There is an interesting editorial in
todays NYT concerning the Supreme Court Bush vs Gore ruling that handed the presidency to GW Bush. Here is the basis of the ruling:
“Having once granted the right to vote on equal terms,” the court declared, “the state may not, by later arbitrary and disparate treatment, value one person’s vote over that of another.”
But this editorial argues that valuing one person's vote over another is happening all the time.
If this equal protection principle is taken seriously, if it was not just a pretext to put a preferred candidate in the White House, it should mean that states cannot provide some voters better voting machines, shorter lines, or more lenient standards for when their provisional ballots get counted — precisely the system that exists across the country right now.
In making the Bush vs Gore ruling, the court said it pertained
only to that particular case. However, this flies in the face of
stare decisis which says courts cannot make a ruling that applies only to a single case.
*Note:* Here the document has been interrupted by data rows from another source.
Computed values

compound, symmetry, theory, remark, result
FeTa2Te6, "C2/m, no. 12", r2SCAN+rVV10, -, theoretical density 8.27 g/cm³; energy above the convex hull of competing phases 52 meV atom⁻¹; crystal binding energy relative to isolated atoms 4.34 eV per atom; density of states at the Fermi energy 0.37 per eV per atom
S3Tm2, "Pnma, no. 62", r2SCANh, 4f levels left out, calculated direct band gap 1.47 eV
NaCuO2, C2/m, r2SCAN+U, -, calculated bandgap energy 1.1 eV
Cu5InO4, "P2_1/c, no. 14", r2SCAN+rVV10, -, calculated direct band gap 0.11 eV
Rh2S6SiZn, "Cm, no. 8", r2SCAN+rVV10, -, E_form -0.7 eV per atom
MgN2V, "R-3m, no. 166", DFT (PBEsol), -, compression modulus 223 GPa
NbPt3Si, Cmcm, r2SCAN meta-GGA, -, net magnetization 0.0 Bohr magnetons per atom
La4NiHfTiN7, P42mc, DFT (PBEsol), -, V/N 15 Å³ per atom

Elections that systematically make it less likely that some voters will get to cast a vote that is counted are a denial of equal protection of the law. The conservative justices may have been able to see this unfairness only when they looked at the problem from Mr. Bush’s perspective, but it is just as true when the N.A.A.C.P. and groups like it raise the objection.
Attempts to use this decision to increase the fairness of elections have thus far failed.